======== Text excerpt
2) Is it willful manipulation or a result of evolution: a survival method developed by the smaller, wilier creatures to outwit and disarm the larger, dumber creatures?

3) Is their a male equivalent to tears in m-f disputes - a powerplay move which renders the opponent too guilt-stricken to keep up their end of the fight?

fritz, Tuesday, 4 December 2001 01:00 (twenty-three years ago)

their = there, urghh.

fritz, Tuesday, 4 December 2001 01:00 (twenty-three years ago)

Yes. Tears.

Sterling Clover, Tuesday, 4 December 2001 01:00 (twenty-three years ago)

boys don't cry, sterling.

fritz, Tuesday, 4 December 2001 01:00 (twenty-three years ago)

I'm not touching this question with a 10-foot meaty man-pole of love.

Tracer Hand, Tuesday, 4 December 2001 01:00 (twenty-three years ago)

Give me 2 minutes and I'll make you cry, Fritz.

Samantha, Tuesday, 4 December 2001 01:00 (twenty-three years ago)

Alternately, a man has a more macho way to win a fight. He can just smack his bitch up.

Sterling Clover, Tuesday, 4 December 2001 01:00 (twenty-three years ago)

Exactly. If you're characterising tears as part of a survival- instinct powerplay then their male opposite is threat, surely. The probable actual closer 'male' equivalent is the huff or sulk - "I'm going for a walk!", "I'm going to the pub!". Even this is a total simplification of how in-relationship rows actually work, in my experience.

Tom, Tuesday, 4 December 2001 01:00 (twenty-three years ago)

Top ans. to 3 surely = impotence!?! What woman wd not melt at the pore floppy sight?

mark s, Tuesday, 4 December 2001 01:00 (twenty-three years ago)

1) women do not cry to get their way. i will sometimes cry in an argument with a loved one, but i can't make myself do it. i cry because someone is hurting me.

2) neither.

3) yes there is. it is accusing a woman of manipulating him by crying.

di, Tuesday, 4 December 2001 01:00 (twenty-three years ago)

>> The probable actual closer 'male' equivalent is the huff or sulk - "I'm going for a walk!", "I'm going to the pub!".

this too, in conjunction with the accusation of manipulation.

di, Tuesday, 4 December 2001 01:00 (twenty-three years ago)

1) women do not cry to get their way. i will sometimes cry in an argument with a loved one, but i can't make myself do it. i cry because someone is hurting me.

I agree very strongly with this.

And I don't love how questions 2) and 3) are passive agressive and built on the assumption that the answer to 1) was true.

Kim, Wednesday, 5 December 2001 01:00 (twenty-three years ago)

I never cry in an argument, I just get extremely pissed off and argumentative.

I *do* cry at almost everything else: stupid things like the end of the Iron Giant, getting stung by bees, Abba. Which is probably worse.

Nicole, Wednesday, 5 December 2001 01:00 (twenty-three years ago)

I dont cry in arguments. I leave if I am going to get that emotional because its a visible sign of weakness. Its a pretty lame way of trying to get ones own way.

2- I suppose some people use tears as a form of manipulation. Then again everyone manipulates their environment so why should we hold that against them?
================
** What you are asked to do **
Answer these questions using the forum thread about tears in arguments.
1. Who declines to touch the question "with a 10-foot meaty man-pole of love"?
2. What does Tom call the "probable actual closer 'male' equivalent" of tears?
3. Which three "stupid things" does Nicole mention crying at?
======== Excerpted data
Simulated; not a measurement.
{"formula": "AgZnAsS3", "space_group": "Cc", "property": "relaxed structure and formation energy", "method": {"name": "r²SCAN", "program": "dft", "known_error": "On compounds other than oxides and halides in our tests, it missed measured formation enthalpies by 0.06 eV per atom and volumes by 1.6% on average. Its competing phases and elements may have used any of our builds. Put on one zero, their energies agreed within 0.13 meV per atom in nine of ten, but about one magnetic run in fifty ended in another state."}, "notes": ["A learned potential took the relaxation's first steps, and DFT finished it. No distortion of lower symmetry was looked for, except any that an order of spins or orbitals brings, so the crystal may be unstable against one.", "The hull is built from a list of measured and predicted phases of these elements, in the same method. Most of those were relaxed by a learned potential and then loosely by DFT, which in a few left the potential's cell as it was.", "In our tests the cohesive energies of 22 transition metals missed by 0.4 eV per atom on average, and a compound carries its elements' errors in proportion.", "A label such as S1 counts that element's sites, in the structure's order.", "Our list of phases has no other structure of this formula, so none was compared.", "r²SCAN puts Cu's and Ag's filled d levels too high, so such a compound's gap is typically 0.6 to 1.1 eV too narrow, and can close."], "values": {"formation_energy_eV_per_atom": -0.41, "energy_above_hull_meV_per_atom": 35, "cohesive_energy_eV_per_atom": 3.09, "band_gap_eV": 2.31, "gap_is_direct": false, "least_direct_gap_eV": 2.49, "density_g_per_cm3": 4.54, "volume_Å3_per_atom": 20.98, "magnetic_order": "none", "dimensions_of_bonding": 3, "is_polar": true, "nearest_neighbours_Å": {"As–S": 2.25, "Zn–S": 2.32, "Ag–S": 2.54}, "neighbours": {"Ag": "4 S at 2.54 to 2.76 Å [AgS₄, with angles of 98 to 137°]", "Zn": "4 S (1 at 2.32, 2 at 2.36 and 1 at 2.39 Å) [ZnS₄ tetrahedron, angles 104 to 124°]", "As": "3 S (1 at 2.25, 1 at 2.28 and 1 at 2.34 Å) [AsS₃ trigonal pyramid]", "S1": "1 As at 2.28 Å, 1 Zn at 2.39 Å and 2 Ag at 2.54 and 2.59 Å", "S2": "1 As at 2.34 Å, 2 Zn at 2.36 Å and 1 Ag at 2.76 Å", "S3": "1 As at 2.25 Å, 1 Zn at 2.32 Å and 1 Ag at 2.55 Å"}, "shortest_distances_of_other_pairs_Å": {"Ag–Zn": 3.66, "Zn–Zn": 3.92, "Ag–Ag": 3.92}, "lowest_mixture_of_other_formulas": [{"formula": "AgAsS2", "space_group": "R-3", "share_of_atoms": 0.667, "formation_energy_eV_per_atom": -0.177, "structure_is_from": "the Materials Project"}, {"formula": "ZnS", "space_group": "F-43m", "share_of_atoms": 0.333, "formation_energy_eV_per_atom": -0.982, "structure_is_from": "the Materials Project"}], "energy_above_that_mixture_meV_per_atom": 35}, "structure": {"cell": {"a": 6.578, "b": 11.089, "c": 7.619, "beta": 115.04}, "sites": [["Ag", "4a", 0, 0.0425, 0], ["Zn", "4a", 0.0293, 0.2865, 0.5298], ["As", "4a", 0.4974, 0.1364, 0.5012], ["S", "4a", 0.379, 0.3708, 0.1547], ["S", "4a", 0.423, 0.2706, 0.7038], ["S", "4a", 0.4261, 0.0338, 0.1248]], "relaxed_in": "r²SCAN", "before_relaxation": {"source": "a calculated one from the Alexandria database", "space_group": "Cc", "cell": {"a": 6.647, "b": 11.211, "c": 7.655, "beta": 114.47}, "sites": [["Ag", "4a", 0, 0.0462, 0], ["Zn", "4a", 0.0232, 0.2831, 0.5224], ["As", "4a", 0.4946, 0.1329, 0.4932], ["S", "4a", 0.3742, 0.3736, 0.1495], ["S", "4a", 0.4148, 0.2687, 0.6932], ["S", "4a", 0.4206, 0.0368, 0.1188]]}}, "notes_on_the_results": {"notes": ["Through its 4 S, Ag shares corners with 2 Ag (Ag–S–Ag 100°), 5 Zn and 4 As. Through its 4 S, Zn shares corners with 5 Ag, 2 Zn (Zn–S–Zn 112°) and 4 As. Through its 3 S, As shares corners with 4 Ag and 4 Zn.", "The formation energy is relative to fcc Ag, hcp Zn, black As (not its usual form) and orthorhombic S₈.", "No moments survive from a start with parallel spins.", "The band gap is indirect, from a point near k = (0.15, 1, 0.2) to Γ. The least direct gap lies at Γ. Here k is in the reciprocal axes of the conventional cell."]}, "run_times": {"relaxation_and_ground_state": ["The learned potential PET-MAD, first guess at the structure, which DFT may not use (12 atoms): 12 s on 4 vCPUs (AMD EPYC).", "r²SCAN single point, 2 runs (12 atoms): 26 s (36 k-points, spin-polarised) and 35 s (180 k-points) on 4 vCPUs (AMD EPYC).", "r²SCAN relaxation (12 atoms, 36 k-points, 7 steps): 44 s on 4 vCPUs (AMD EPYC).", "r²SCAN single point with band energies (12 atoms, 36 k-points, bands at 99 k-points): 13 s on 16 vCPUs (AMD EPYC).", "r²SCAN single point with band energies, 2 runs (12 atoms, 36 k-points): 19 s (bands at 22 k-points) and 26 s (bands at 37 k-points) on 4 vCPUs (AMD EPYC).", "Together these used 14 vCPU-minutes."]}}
================
======== Excerpted data
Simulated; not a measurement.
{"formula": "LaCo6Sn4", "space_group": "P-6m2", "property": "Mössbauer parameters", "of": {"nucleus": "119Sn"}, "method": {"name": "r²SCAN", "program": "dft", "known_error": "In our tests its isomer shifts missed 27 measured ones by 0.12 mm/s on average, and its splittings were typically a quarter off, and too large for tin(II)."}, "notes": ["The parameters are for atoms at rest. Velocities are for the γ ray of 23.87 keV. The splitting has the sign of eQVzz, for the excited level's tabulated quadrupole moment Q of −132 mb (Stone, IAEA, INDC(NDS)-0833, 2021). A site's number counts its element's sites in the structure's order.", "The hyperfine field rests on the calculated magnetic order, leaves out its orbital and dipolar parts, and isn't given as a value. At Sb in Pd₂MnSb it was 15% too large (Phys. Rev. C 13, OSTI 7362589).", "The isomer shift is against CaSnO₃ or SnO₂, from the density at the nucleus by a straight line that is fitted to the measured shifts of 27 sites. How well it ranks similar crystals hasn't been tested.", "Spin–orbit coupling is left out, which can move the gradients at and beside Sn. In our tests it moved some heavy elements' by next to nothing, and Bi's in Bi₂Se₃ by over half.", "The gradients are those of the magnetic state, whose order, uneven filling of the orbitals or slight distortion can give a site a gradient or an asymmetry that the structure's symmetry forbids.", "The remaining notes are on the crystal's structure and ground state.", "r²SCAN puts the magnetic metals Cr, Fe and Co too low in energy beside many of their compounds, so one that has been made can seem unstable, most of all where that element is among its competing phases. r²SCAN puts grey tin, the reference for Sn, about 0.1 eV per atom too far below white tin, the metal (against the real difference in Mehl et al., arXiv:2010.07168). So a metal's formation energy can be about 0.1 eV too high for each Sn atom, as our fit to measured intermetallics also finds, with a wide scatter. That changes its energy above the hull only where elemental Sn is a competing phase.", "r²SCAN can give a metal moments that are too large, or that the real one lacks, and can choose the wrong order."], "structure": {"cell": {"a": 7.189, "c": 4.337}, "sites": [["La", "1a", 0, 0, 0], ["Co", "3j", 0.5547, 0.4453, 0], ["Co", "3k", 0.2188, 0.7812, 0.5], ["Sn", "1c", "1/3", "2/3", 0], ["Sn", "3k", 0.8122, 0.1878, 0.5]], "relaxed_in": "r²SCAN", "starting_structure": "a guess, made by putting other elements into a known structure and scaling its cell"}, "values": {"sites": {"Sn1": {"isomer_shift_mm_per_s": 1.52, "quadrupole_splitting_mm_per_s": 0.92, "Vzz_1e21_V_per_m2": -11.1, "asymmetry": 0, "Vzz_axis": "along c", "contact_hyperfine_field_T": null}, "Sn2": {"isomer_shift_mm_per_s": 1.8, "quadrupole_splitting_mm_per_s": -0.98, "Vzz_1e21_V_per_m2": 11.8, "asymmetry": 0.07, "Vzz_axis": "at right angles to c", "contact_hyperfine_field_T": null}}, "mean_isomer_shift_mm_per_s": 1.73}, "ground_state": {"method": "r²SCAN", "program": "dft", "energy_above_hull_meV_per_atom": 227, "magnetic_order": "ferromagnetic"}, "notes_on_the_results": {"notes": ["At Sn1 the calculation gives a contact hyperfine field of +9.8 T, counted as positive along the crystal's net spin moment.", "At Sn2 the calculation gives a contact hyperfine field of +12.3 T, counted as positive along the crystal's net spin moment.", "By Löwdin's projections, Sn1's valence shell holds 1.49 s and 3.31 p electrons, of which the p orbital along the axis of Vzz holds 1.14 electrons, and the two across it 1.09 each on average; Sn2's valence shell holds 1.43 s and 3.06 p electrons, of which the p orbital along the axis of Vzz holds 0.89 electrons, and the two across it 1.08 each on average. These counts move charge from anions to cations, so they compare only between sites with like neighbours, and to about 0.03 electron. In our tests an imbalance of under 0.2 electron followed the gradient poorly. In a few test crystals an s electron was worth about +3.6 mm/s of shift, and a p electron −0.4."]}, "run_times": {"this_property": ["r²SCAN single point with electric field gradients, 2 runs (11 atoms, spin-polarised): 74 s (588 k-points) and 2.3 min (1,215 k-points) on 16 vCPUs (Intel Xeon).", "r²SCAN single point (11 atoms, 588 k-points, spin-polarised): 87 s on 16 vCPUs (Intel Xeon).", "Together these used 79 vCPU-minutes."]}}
================
** Solved exercise **
1. Tracer Hand.
2. The huff or sulk.
3. The end of the Iron Giant, getting stung by bees, and Abba.